One of the main steps to improve the efficiency requires to change the website to use OAuth2. This would allow us to operate on a per-user basis rather than on a per-group basis. In an idealized work flow, a user would sign up on the website. This sign up process would trigger the ability to retrieve the users identity (including their SSH key)and their Globus OAuth tokens, see below for more details on Globus OAuth tokens. With the identity and Globus token in hand, we can then query Globus for just the new user's group memberships. The first query would happen be default at sign up, while the group membership query would come after they are approved. The second query may have to be repeated several time. This is not wasted effort though, since we are waiting for human intervention. Similarly, we could trigger a Globus query of a given user's profile once they login. This would make updating the user information on our end dependent on user actions rather than us having to repeatedly query Globus for their information. Given that we most likely will never have tokens for all users, we will need operate in a hybrid mode, where the new user's are handled solely through the tokens, while older users will have still have to be kept up to date through the above described work flow.
PUT
and PUSH
Methods for Globus Interface¶
To create groups in Globus Groups, we will need to implement PUSH
methods.
The NexusClient
already has these, but they are untested. I will need to
test them before I can sanction them. I also want to standardize all
information that is stored in Globus Groups for all the groups. Currently there
are several different formats.
Moving connect DB to a real DB¶
The data volume is not that large and the JSON file is sufficient to store all the information. Down the road, we might want split from Globus and at this point we need to retrieve all the data from Globus. Storing this data would need a database.

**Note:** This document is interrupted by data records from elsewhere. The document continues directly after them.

Simulation summary

Compound	Symmetry	Case	Functional	Remark	Result	experiment
silica (SiO₂)	-	thin (110)-oriented layer, t ≈ 11 Å, outermost O atoms replaced with S	hybrid DFT (HSE06)	-	calculated Eg^dir 4.349 eV	-
BiGeSbTe₄	-	atomically thin sheet	LAK	-	calculated VBM–CBM gap 1.00 eV	-
AgCs₂F₆Ga	Fm3̄m	-	DFT-PBE	-	formation energy from the elements -2.43 eV per atom	-
Al₃As₄Ga₃Sb₂	Cm	-	WC	doubtful: it includes the strain energy of another functional's geometry	formation energy from the elements -0.28 eV per atom	-
CGe₂Pb(112̄0) slab	P6̄m2	9.8 Å thin film	DFT (LDA)	-	work function Φ 4.18 eV	-
SbScSnTe₄	F222	-	DFT-PBE	-	atomic volume 33.4 Å³/atom	-
AgInTe2	I-42d	-	DFT (LDA)	doubtful: the gap is so narrow that the bands may be crossed or inverted	calculated VBM–CBM gap 0.06 eV	band gap 0.97 eV (chalcopyrite, 300 K)
2H-WS2	P63/mmc	sheet, 1 layer	HSE06@PBE	-	calculated VBM–CBM gap 2.43 eV	WS2 (2H, P63/mmc): optical gap 1.99 eV (monolayer, film, photoluminescence)
Sn5C4Ge	R3m	-	DFT-PBEsol	-	D(E) averaged from about 0.2 eV below to about 0.2 eV above EF 0.227 states/eV per atom	-
AlBN₂(112̄0) slab	R3m	8.5 Å thin film	DFT-PBEsol	-	E_surf 1.35 J/m2	-
willemite-II silicon nitride	-	neutral Si_N center, 28-atom cell, Si-rich growth conditions	RPBE	doubtful: it includes the strain energy of another functional's geometry	ΔEf 6.31 eV	-
K₄P₂Zn(112̄0) slab	R3̄m	14.1 Å thin film	HSE06@PBE	-	calculated Eg^dir 1.055 eV	-
calcium disilicide (CaSi₂)	P4₃32	neutral V_Ca center, 24-atom cell, Si-rich growth conditions	SevenNet-0 (machine-learned potential)	-	ΔEf 0.63 eV	-
AsB₆N₃P₂	Cm	-	optB88-vdW	doubtful: it includes the strain energy of another functional's geometry	formation energy referenced to the Cm phases of B₂NP and B₂NAs -6.112 meV/atom	-
As₄Ga₃In₃Sb₂	P3m1	Ge_Sb center (next to 4 Ga), 1 of 6 replaced	PBEsol+D3	doubtful	total magnetization of the cell 0.110 μB; largest on-site spin moment 0.011 μB	-
rocksalt scandium bismuthide(001) slab	-	8.9 Å thin film	MS2	-	work function Φ 4.03 eV	-
SnPbF4	P4/mmm	-	MS2	doubtful: the cell and its end members may not have kept one structure	formation energy referenced to the Fm3̄m phases of PbF₂ and SnF₂ -0.043 meV/atom	-
In2SeS	R3m	sheet, 1 layer	DFT (LDA)	doubtful	hole conductivity effective mass (directional harmonic mean) 3.672 mₑ	-
S-Al₂CuMg(001) slab	-	14.2 Å thin film	DFT-PBEsol	-	work function Φ 4.28 eV	-
MgS₂SeZn₂(112̄0) slab	P3m1	7.8 Å thin film	PBEsol+D3(BJ)	-	E_vac − E_VBM 6.10 eV	-
Be₄S₃Se	P4̄3m	-	DFT (LDA)	-	atomic volume 14.5 Å³/atom	-
Mo3CrN4	P-6m2	C substituting for N (next to 6 Mo), 1 in 16	DFT (r2SCAN)	doubtful	D(E) averaged from about 0.4 eV below to about 0.4 eV above EF 0.504 states/eV per atom	-
AlN₅Sc₃Y	Cm	neutral V_Sc center (site 3 of 3), 50-atom simulation cell	DFT (r2SCAN)	doubtful: the moment doesn't fit the electron count, so bands are partly filled on this k-mesh	total magnetization of the cell 1.599 μB; largest on-site spin moment 0.450 μB	-
SrCa2PbO	P4/mmm	-	DFT-PBEsol	-	B0 53 GPa	-
arsenic tritelluride (As₂Te₃)	C2/m	atomically thin sheet, 4-layer slab	PBE+D3(BJ)	-	mean distance to the closest neighbouring atom 2.745 Å; z_max − z_min of the atomic positions 27.20 Å; average interlayer spacing 7.002 Å	-
I₆Na₂Re	-	atomically thin sheet	DFT (r2SCAN)	-	largest on-site spin moment 2.516 μB	-
ScAlO3 perovskite	Pnma	As substituting for O (site 1 of 2), 8.33% As	WC	doubtful	total magnetization of the cell 0.500 μB; largest on-site spin moment 0.156 μB	-
SrCuSb	P63/mmc	Ge substituting for Sb, 1 in 8	DFT (r2SCAN)	-	unit-cell edge length a 4.468 Å; lattice parameter c 8.972 Å; mean distance between the dopant and its 3 nearest neighbours 2.438 Å; relative change in volume per atom -1.145 %	-
GaSbSe₂Te	R3m	atomically thin sheet, 1L	DFT-PBE	doubtful	E_vac − E_VBM 4.38 eV	-
Cd₂CsKN₄Y₂	I4̄2m	-	MACE-MPA-0 (machine-learned potential)	-	isotropic shear modulus μ (Hill approximation) 14.10 GPa; isotropic Young's modulus in the Voigt–Reuss–Hill (VRH) scheme 37.59 GPa; maximum zone-centre vibrational frequency of the computational cell 483.4 cm⁻¹; formation energy referenced to the P4̄m2 phases of CsYCdN₂ and KYCdN₂ 7.194 meV/atom; VRH Poisson's ratio 0.333	-
Zr2Pt2GeSi	R3m	(11-20) surface, 8.7 Å film	DFT-PBE	-	E_surf 1.90 J/m2	-
TaMoCN	P-6m2	-	PET-OMAD-S (machine-learned potential)	-	formation energy from the elements -0.47 eV per atom	-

Multiple Connect Globus Apps¶
Branded websites in Globus are mapped one-to-one to a specific Globus App. To have different branded website for the various connect instances, we would need multiple Globus Apps. Tokens are app-specific, so for users that are members of multiple connect instances, for example CI Connect and OSG Connect, we will need to keep track of different refresh tokens and apps that they are associated with.